With The Music Scene still keeping the heads of many hip-hop enthusiasts bobbing, Tony continued to follow this up with other ventures into similar realms of music, spawning Interludes After Midnight, and his latest solo album, Bells and Whistles, both of which dive even deeper into psychedelia, with the former feeling like a Taxi Driver-esque vista of downtown NYC, and the latter playing more like a mindful spattering of aerosol art.

Outside of Blockhead’s solo works, Tony has also lent instrumental to those like Open Mike Eagle, Cage, Illogic, and many others. When asked about his method of collaboration, Tony plays humble.

“It’s pretty simple.

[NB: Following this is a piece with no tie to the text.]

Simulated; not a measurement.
{"material": "amorphous Si₆₄C₁₇N₁₁O₈ at 2.235 g/cm³", "family": "covalent amorphous films", "design": {"base": "Si", "second": "C", "second_percent": 17, "third": "N", "third_percent": 11, "fourth": "O", "fourth_percent": 8, "packing": 88}, "nominal_atomic_percent": {"C": 17.0, "N": 11.0, "O": 8.0, "Si": 64.0}, "method": "One cell of this glass, which learned potentials quenched from the melt and DFT then relaxed. One cell's values scatter about the glass's. Springs hindered gas molecules from forming while it was hot, and O from bonding to C or H. The density is an input. So fast a quench leaves far more dangling bonds than a real film has, and the composition may really crystallise or unmix. VASP then calculated the cells in r²SCAN+rVV10 at one k-point, without spin. A cell counts as relaxed if no force is over 0.15 eV/Å. A learned potential proposes how the ions follow a strain or a field, and directions in which it slides are pinned. That can leave one cell's modulus a fifth too high. The moduli are Voigt's averages, an upper bound. Neighbours are counted within 0.4 Å of the sum of their covalent radii but not across four-membered rings, and their means are over the atoms other than hydrogen. The mean bond length averages each kind of bond's median, and leaves out bonds to hydrogen. The formation energy is from the elements' crystals and molecules, whose runs had their own cutoff and k-meshes, with no correction. The electrons' responses are plain r²SCAN's. The spectrum is of independent electrons on a finer mesh, with the empty bands raised by HSE06's shift. The index is at 633 nm, from ε∞ in a finite field, with that spectrum's dispersion. A defect's absorption can pull a cell's index below √ε∞.", "check_against_measurements": {"summary": "Against measurements on deposited films, at their measured densities, this method's mean error, and its root-mean-square error in a change, were: Young's modulus 15% high and 31% (9 cases, and 4 with no value); index 31% high and 76% (10 cases, and 7 with no value); dielectric constant κ 4% low and 23% (13 cases, and 1 with no value). Over amorphous materials of all sorts, they were 1% high and 2% for 50 bond lengths, and 1% high and 13% for 53 coordination numbers. The index did no better than predicting no change. No formation energy or thermal conductivity was compared.", "properties": {"Young's modulus": {"bar": "missed, with an error in a change of 31%, against a bar of 22% and 143% for predicting no change", "least_change_taken_as_resolved": "37%"}, "dielectric constant κ": {"bar": "missed, with an error in a change of 23%, against a bar of 15% and 40% for predicting no change", "least_change_taken_as_resolved": "27%"}, "mean bond length": {"bar": "missed, with an error in a change of 2.7% among films, against a bar of 2% and 22% for predicting no change", "least_change_taken_as_resolved": "4%"}, "mean coordination number": {"bar": "missed, with an error in a change of 13% (15% among films), against a bar of 10% and 69% for predicting no change", "least_change_taken_as_resolved": "17%"}}, "failed": {"refractive index": "an error in a change of 76%, against a bar of 3.5% and 18% for predicting no change"}}, "atoms_in_the_cell": {"C": 17, "N": 12, "O": 8, "Si": 65}, "density_g_per_cm3": 2.235, "youngs_modulus_gpa": 132.416, "mean_coordination": 3.569, "mean_bond_length_angstrom": 2.033, "formation_energy_ev_per_atom": -0.332, "pressure_gpa": -5.193, "static_dielectric_constant": 11.68, "refractive_index": 2.998, "bulk_modulus_gpa": 70.196, "shear_modulus_gpa": 55.843, "electronic_dielectric_constant": 8.591, "hse06_gap_between_levels_at_gamma_ev": 0.92, "failures": [], "structure_from_the_learned_potential": {"cubic_cell_side_angstrom": 12.0, "positions_angstrom": {"C": [[1.832, 5.525, 2.265], [6.609, 7.941, 0.683], [4.064, 7.888, 8.219], [4.264, 5.055, 9.587], [4.121, 8.042, 11.069], [3.863, 7.958, 2.204], [9.055, 7.788, 11.543], [5.149, 10.549, 0.553], [5.672, 10.361, 9.424], [5.743, 2.764, 0.465], [6.742, 5.278, 2.162], [4.313, 5.25, 3.855], [3.977, 7.99, 5.267], [7.148, 5.203, 11.205], [1.301, 8.693, 9.501], [7.563, 5.392, 8.185], [4.824, 10.421, 3.816]], "N": [[4.316, 5.44, 0.607], [5.653, 3.033, 3.527], [1.807, 6.755, 11.387], [11.195, 6.475, 9.845], [7.306, 4.911, 5.112], [11.533, 6.99, 1.37], [1.671, 5.86, 8.679], [8.59, 2.697, 11.761], [6.562, 7.967, 3.586], [8.932, 7.108, 2.327], [6.607, 2.95, 9.665], [6.73, 7.647, 9.717]], "O": [[5.55, 0.685, 2.363], [0.541, 4.523, 0.271], [5.526, 6.19, 6.611], [7.864, 1.984, 2.268], [5.831, 3.587, 7.145], [9.723, 5.183, 0.486], [6.921, 0.496, 11.072], [3.172, 5.565, 6.648]], "Si": [[7.323, 7.053, 11.245], [4.817, 11.054, 5.727], [5.208, 8.479, 9.594], [7.168, 7.009, 2.213], [3.663, 6.0, 2.196], [1.042, 3.837, 1.747], [2.306, 8.574, 11.123], [1.019, 4.216, 8.468], [1.813, 0.675, 3.301], [9.967, 7.776, 9.897], [6.19, 4.7, 3.734], [7.969, 9.248, 0.343], [5.986, 4.678, 0.659], [6.581, 4.974, 6.684], [11.606, 9.525, 9.945], [9.642, 7.312, 3.919], [1.244, 5.906, 4.069], [9.189, 2.025, 1.285], [11.048, 2.77, 2.676], [8.195, 10.423, 2.397], [3.219, 3.304, 9.727], [2.975, 9.513, 5.919], [6.4, 4.695, 9.601], [3.614, 1.004, 6.282], [10.711, 4.777, 9.443], [7.672, 0.822, 7.175], [2.132, 8.935, 2.452], [10.057, 11.742, 1.506], [6.529, 10.776, 7.665], [2.709, 9.279, 8.281], [3.7, 11.581, 11.809], [3.988, 1.372, 8.496], [3.312, 6.232, 5.121], [9.207, 4.621, 7.608], [0.858, 6.896, 9.721], [9.343, 2.327, 6.768], [4.885, 8.622, 0.678], [0.866, 6.075, 0.765], [3.925, 11.153, 9.444], [5.804, 11.085, 2.301], [3.975, 2.117, 11.905], [9.862, 6.772, 0.922], [7.916, 8.843, 4.359], [2.765, 2.315, 1.876], [3.725, 6.166, 11.155], [7.302, 8.817, 6.714], [3.356, 6.08, 8.212], [10.521, 3.351, 4.938], [9.081, 5.221, 5.241], [11.51, 0.541, 3.158], [8.925, 4.358, 11.319], [2.262, 2.315, 5.005], [7.955, 7.262, 8.48], [11.51, 10.529, 11.974], [2.886, 10.636, 3.844], [6.986, 2.154, 11.192], [5.158, 7.792, 6.669], [0.682, 3.972, 5.792], [3.946, 3.386, 3.649], [6.498, 10.866, 11.139], [6.142, 2.251, 8.12], [1.76, 10.327, 0.562], [11.938, 7.592, 3.045], [4.889, 8.52, 3.721], [6.238, 2.134, 2.192]]}}, "structure_relaxed_by_dft": {"cubic_cell_side_angstrom": 12.0, "positions_angstrom": {"C": [[1.843, 5.512, 2.26], [6.601, 7.949, 0.673], [4.068, 7.9, 8.21], [4.29, 5.055, 9.579], [4.121, 8.044, 11.048], [3.854, 7.958, 2.19], [9.05, 7.799, 11.534], [5.144, 10.551, 0.545], [5.679, 10.379, 9.413], [5.759, 2.766, 0.477], [6.727, 5.291, 2.174], [4.306, 5.229, 3.872], [3.975, 7.975, 5.256], [7.15, 5.207, 11.213], [1.3, 8.687, 9.484], [7.549, 5.404, 8.203], [4.825, 10.421, 3.81]], "N": [[4.325, 5.439, 0.597], [5.676, 3.022, 3.554], [1.809, 6.757, 11.384], [11.192, 6.477, 9.824], [7.297, 4.958, 5.125], [11.533, 6.982, 1.358], [1.691, 5.858, 8.688], [8.608, 2.694, 11.771], [6.563, 7.986, 3.561], [8.927, 7.12, 2.307], [6.625, 2.958, 9.686], [6.734, 7.662, 9.71]], "O": [[5.54, 0.694, 2.365], [0.546, 4.505, 0.265], [5.48, 6.154, 6.65], [7.872, 1.961, 2.269], [5.868, 3.543, 7.141], [9.72, 5.196, 0.476], [6.925, 0.499, 11.087], [3.127, 5.574, 6.643]], "Si": [[7.315, 7.052, 11.242], [4.844, 11.038, 5.724], [5.216, 8.49, 9.579], [7.163, 7.017, 2.198], [3.677, 5.99, 2.19], [1.029, 3.817, 1.749], [2.311, 8.564, 11.101], [1.026, 4.23, 8.481], [1.731, 0.667, 3.277], [9.971, 7.788, 9.891], [6.187, 4.703, 3.748], [7.963, 9.251, 0.346], [5.992, 4.679, 0.661], [6.579, 4.973, 6.704], [11.603, 9.549, 9.94], [9.64, 7.345, 3.889], [1.241, 5.884, 4.076], [9.202, 1.999, 1.288], [11.067, 2.697, 2.704], [8.181, 10.471, 2.394], [3.255, 3.297, 9.726], [2.985, 9.523, 5.908], [6.379, 4.708, 9.616], [3.625, 1.014, 6.257], [10.692, 4.791, 9.429], [7.78, 0.794, 7.304], [2.136, 8.942, 2.439], [10.104, 11.743, 1.586], [6.516, 10.774, 7.615], [2.701, 9.278, 8.273], [3.699, 11.607, 11.826], [4.033, 1.382, 8.471], [3.299, 6.225, 5.114], [9.182, 4.625, 7.592], [0.862, 6.894, 9.72], [9.281, 2.36, 6.677], [4.874, 8.619, 0.667], [0.875, 6.063, 0.756], [3.922, 11.174, 9.434], [5.8, 11.099, 2.293], [3.982, 2.141, 11.934], [9.858, 6.784, 0.905], [7.909, 8.881, 4.322], [2.771, 2.301, 1.904], [3.744, 6.167, 11.145], [7.281, 8.792, 6.684], [3.382, 6.08, 8.204], [10.493, 3.389, 4.878], [9.081, 5.272, 5.235], [11.408, 0.453, 3.452], [8.918, 4.361, 11.318], [2.212, 2.267, 5.003], [7.943, 7.28, 8.468], [11.508, 10.525, 11.976], [2.864, 10.657, 3.836], [6.998, 2.158, 11.208], [5.146, 7.77, 6.66], [0.669, 3.961, 5.773], [3.96, 3.359, 3.667], [6.509, 10.869, 11.14], [6.212, 2.241, 8.154], [1.766, 10.32, 0.531], [11.969, 7.557, 3.019], [4.883, 8.514, 3.714], [6.247, 2.138, 2.202]]}}, "run_times": ["melt and quenches on learned NEPs in LAMMPS, and an anneal on PET-MAD-S 1.6, 6 runs (98 to 102 atoms): 3,276 to 4,859 s each on 4 vCPUs (AMD EPYC).", "r²SCAN+rVV10 relaxation in VASP, 6 runs (98 to 102 atoms): 508 to 2,044 s each on 16 vCPUs (AMD EPYC, Intel Xeon).", "r²SCAN response to a field in VASP, 3 runs (98 to 102 atoms): 1,955 to 2,944 s each on 16 vCPUs (AMD EPYC).", "r²SCAN response to a field in VASP (again, by damped steps, as the Born charges had missed their sum rule), 2 runs (98 atoms): 3,477 to 3,913 s each on 16 vCPUs (AMD EPYC, Intel Xeon).", "r²SCAN+rVV10 force constants in VASP, 3 runs (98 to 102 atoms): 808 to 953 s each on 16 vCPUs (AMD EPYC).", "r²SCAN+rVV10 elastic constants in VASP, 6 runs (98 to 102 atoms): 872 to 1,502 s each on 16 vCPUs (AMD EPYC, Intel Xeon).", "HSE06 levels in VASP, 4 runs (98 to 102 atoms): 105 to 162 s each on 16 vCPUs (AMD EPYC, Intel Xeon).", "r²SCAN optical spectrum in VASP, 4 runs (98 to 102 atoms): 547 to 1,128 s each on 16 vCPUs (AMD EPYC).", "r²SCAN response to a field in VASP, with no result: 60 s on 16 vCPUs (Intel Xeon)."]}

I send rappers beats. I don’t really make tracks specific for anyone. I just churn them out and see who likes what,” he said.

And yet it hardly seems this way. The beats give each rapper a firm enough ground to perform over, while still exhibiting just what makes Blockhead’s music so appealing.

Thankfully, there looks to be more exciting music coming in the near future. A project involving Tony and a full band under the name “The Mighty Jones” will be releasing their album Gone Long shortly, with hopes of more solo releases from Blockhead. As it is, Tony Simon continues to be the king of his own castle, and won’t soon be compromising it for anyone else.